Re: [Qemu-devel] [Qemu-ppc] [RFC PATCH 0/6] target/ppc: convert VMX instructions to use TCG vector operations

qemu-devel.nongnu.org archive mirror
 help / color / mirror / Atom feed

From: David Gibson <david@gibson.dropbear.id.au>
To: BALATON Zoltan <balaton@eik.bme.hu>
Cc: Mark Cave-Ayland <mark.cave-ayland@ilande.co.uk>,
	qemu-ppc@nongnu.org, richard.henderson@linaro.org,
	qemu-devel@nongnu.org
Subject: Re: [Qemu-devel] [Qemu-ppc] [RFC PATCH 0/6] target/ppc: convert VMX instructions to use TCG vector operations
Date: Tue, 11 Dec 2018 12:20:27 +1100	[thread overview]
Message-ID: <20181211012027.GA4261@umbus.fritz.box> (raw)
In-Reply-To: <alpine.BSF.2.21.9999.1812102035360.24343@zero.eik.bme.hu>

[-- Attachment #1: Type: text/plain, Size: 6251 bytes --]

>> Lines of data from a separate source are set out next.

Calculated properties

Compound & Symmetry & System & Theory & Remark & Result & lab value \\
\hline
Ga2 Si1 Te1 & P3m1 & +1% biaxial strain in the (0001) plane & PBE+D3(BJ) & - & V/N 26.3 Å³/atom & - \\
Al4 As2 N1 P1 & Cm & +3% biaxial strain in the (001) plane & GFN1-xTB (tight binding) & - & strain energy 11.12 meV atom⁻¹; mean in-plane stress (negative in compression) 3.037 GPa & - \\
W2Mo5 & C2/m & -1.5% uniaxial strain along [001] & SevenNet-l3i5 (machine-learned potential) & - & V/N 16.0 Å³/atom & - \\
Bi2 Sn1 Sr1 & I4/mmm & +0.8% uniaxial strain along [110] & PET-OMAD-S (machine-learned potential) & - & V/N 30.1 Å³/atom & - \\
Al1 As2 B1 & R3m & +1.2% uniaxial strain along [1-100] & PBE & - & hole conductivity effective mass (directional harmonic mean) 0.192 m0; strain energy 1.149 meV atom⁻¹; longitudinal stress in uniaxial tension (+) or compression (−) 1.637 GPa & - \\
B2 NiMn & - & -4.5% uniaxial strain along [111], other dimensions held & MEAM (force field) & - & strain energy 22.94 meV atom⁻¹; longitudinal stress in uniaxial tension (+) or compression (−) -14.83 GPa & - \\
C2 Ca1 Cd1 O6 & R$\bar{3}$ & +1% biaxial strain in the (10-10) plane & PBEsol & - & m$_e$* 0.85 m0 & - \\
Cd1 S2 Sn1 & P4mm & at 0.5 GPa & rev-vdW-DF2 & - & ⟨v$_F$⟩ 3.813 10⁵ m/s & - \\
BaFe2Te3 & Cmcm & - & AM05 & doubtful: it includes the strain energy of another functional's geometry & ΔE$_f$ -0.45 eV atom⁻¹ & - \\
Ge2 S1 Se1 & - & 2D form, -1% biaxial strain in its plane & PBE & - & electron affinity χ 3.33 eV & - \\
Mo1 Nb1 O8 V2 & Cmmm & -1% biaxial strain in the (100) plane & PBE & - & unit-cell parameter a 6.654 Å; unit-cell edge length b 6.695 Å; lattice constant c 5.761 Å; mass per unit volume 5.418 g/cm³; average distance from each atom to its closest neighbor 1.954 Å; shortest bond length from O to its first coordination sphere 1.935 Å & - \\
In3 Sn1 & Cmmm & +1.5% biaxial strain in the (010) plane & LDA & without LO-TO splitting & highest phonon wavenumber at q = 0 (without LO–TO splitting) 115 1/cm & - \\
InAlSb2 & P-4m2 & - & PBE & without LO-TO splitting & highest phonon wavenumber at q = 0 (without LO–TO splitting) 298 1/cm & - \\
Ag1 F2 Li1 & R$\bar{3}$m & -1% uniaxial strain along [1-100] & PBE & - & wavenumber of the lowest-lying optical phonon at the Brillouin zone centre (negative if imaginary) 88.25 1/cm; one-third of the trace of the high-frequency dielectric tensor 3.846; mean long-wavelength refractive index 1.961 & - \\
wurtzite AlN & P63mc & -1% biaxial strain in the (0001) plane & PBE & - & unit-cell parameter a 3.097 Å; lattice constant c 5.043 Å; mass per unit volume 3.249 g/cm³; average distance from each atom to its closest neighbor 1.890 Å; shortest bond length from N to its first coordination sphere 1.890 Å; longest N–neighbour distance in the first coordination sphere 1.910 Å & unstrained AlN (2H, P63mc): density = 3.26 g/cm³; unstrained AlN (wurtzite, P63mc): a = 3.111, c = 4.978 Å (298 K) \\
Nb1 O4 V1 & I$\bar{4}$m2 & +0.5% biaxial strain in the (100) plane & LDA & - & net magnetization 0.30 μB per atom & - \\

On Mon, Dec 10, 2018 at 09:54:51PM +0100, BALATON Zoltan wrote:
> On Mon, 10 Dec 2018, David Gibson wrote:
> > On Mon, Dec 10, 2018 at 01:33:53AM +0100, BALATON Zoltan wrote:
> > > On Fri, 7 Dec 2018, Mark Cave-Ayland wrote:
> > > > This patchset is an attempt at trying to improve the VMX (Altivec) instruction
> > > > performance by making use of the new TCG vector operations where possible.
> > > 
> > > This is very welcome, thanks for doing this.
> > > 
> > > > In order to use TCG vector operations, the registers must be accessible from cpu_env
> > > > whilst currently they are accessed via arrays of static TCG globals. Patches 1-3
> > > > are therefore mechanical patches which introduce access helpers for FPR, AVR and VSR
> > > > registers using the supplied TCGv_i64 parameter.
> > > 
> > > Have you tried some benchmarks or tests to measure the impact of these
> > > changes? I've tried the (very unscientific) benchmarks I've written about
> > > before here:
> > > 
> > > http://lists.nongnu.org/archive/html/qemu-ppc/2018-07/msg00261.html
> > > 
> > > (which seem to use AltiVec/VMX instructions but not sure which) on mac99
> > > with MorphOS and I could not see any performance increase. I haven't run
> > > enough tests but results with or without this series on master were mostly
> > > the same within a few percents, and sometimes even seen lower performance
> > > with these patches than without. I haven't tried to find out why (no time
> > > for that now) so can't really draw any conclusions from this. I'm also not
> > > sure if I've actually tested what you've changed or these use instructions
> > > that your patches don't optimise yet, or the changes I've seen were just
> > > normal changes between runs; but I wonder if the increased number of
> > > temporaries could result in lower performance in some cases?
> > 
> > What was your host machine.  IIUC this change will only improve
> > performance if the host tcg backend is able to implement TCG vector
> > ops in terms of vector ops on the host.
> 
> Tried it on i5 650 which has: sse sse2 ssse3 sse4_1 sse4_2. I assume x86_64
> should be supported but not sure what are the CPU requirements.
> 
> > In addition, this series only converts a subset of the integer and
> > logical vector instructions.  If your testcase is mostly floating
> > point (vectored or otherwise), it will still be softfloat and so not
> > see any speedup.
> 
> Yes, I don't really know what these tests use but I think "lame" test is
> mostly floating point but tried with "lame_vmx" which should at least use
> some vector ops and "mplayer -benchmark" test is more vmx dependent based on
> my previous profiling and testing with hardfloat but I'm not sure. (When
> testing these with hardfloat I've found that lame was benefiting from
> hardfloat but mplayer wasn't and more VMX related functions showed up with
> mplayer so I assumed it's more VMX bound.)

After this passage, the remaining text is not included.